The life of an ex-wrestler–turned–Prohibition-era hooligan gets confusing when he’s sent on the run with a stolen mystical artifact.
Thomas (Like Light For Flies, 2013, etc.) has gained a well-deserved reputation for his keenly composed horror novels underscored with provocative masculine eroticism, and he delivers much the same here. In a blend of genres, his newest combines gritty Prohibition-era gangster violence with a paranormal conspiracy about a collection of powerful mythic objects. The book’s nominal hero is Butch Cardinal, an aging former carny wrestler who has stooped to serving as mob muscle in Chicago, despite having a strong personal code of honor. On a milk-run assignment to pick up a package from lowlife Lonnie Musante, the meet is ambushed, and Butch finds himself on the run with a strange tin crown known as the Galanus Rose. Making his way to New Orleans, he lays low with Hollis Rossington, a club owner and fellow former wrestler with whom Cardinal shares an uncharacteristic but not wholly unexpected physical attraction.
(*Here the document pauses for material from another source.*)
Pnma CaSnO3(100) on R-3m RbSmO2(10-14) by r2SCAN+rVV10 with HSE06 band edges (remark: 4f levels left out) => band offset VBM(CaSnO₃) − VBM(RbSmO₂) -0.87 eV, band offset CBM(CaSnO₃) − CBM(RbSmO₂) -1.54 eV
F-43m BP(100) on Fm-3m K2SnCl6(100) by r2SCAN+rVV10 with HSE06 band edges => band offset VBM(BP) − VBM(K₂SnCl₆) 2.65 eV, band offset CBM(BP) − CBM(K₂SnCl₆) 0.91 eV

Back on the street, Butch learns about the Alchemi, a secret society sworn to protect and secure objects like the Rose, which has curative powers. He tangles with two cunning agents of the Alchemi, a police detective from Chicago and an aging hit man who hopes to cure his ailing wife with the talisman. Thomas gleefully captures the hard-boiled setting in a propulsive story that reads like Frank Miller’s Sin City with a little slap and tickle here and there. “Laws were bent, broken and ignored because these men had power, because they had money. Humanity meant nothing,” Thomas writes. “Logic and honor and compassion were cheap commodities, easily traded for petty comforts and distractions. The only things that mattered were guns and knives, silver and gold. A human being didn’t stand a chance in a world that worshipped metals.”
A well-crafted noir story that reads like The Untouchables by way of Stephen King.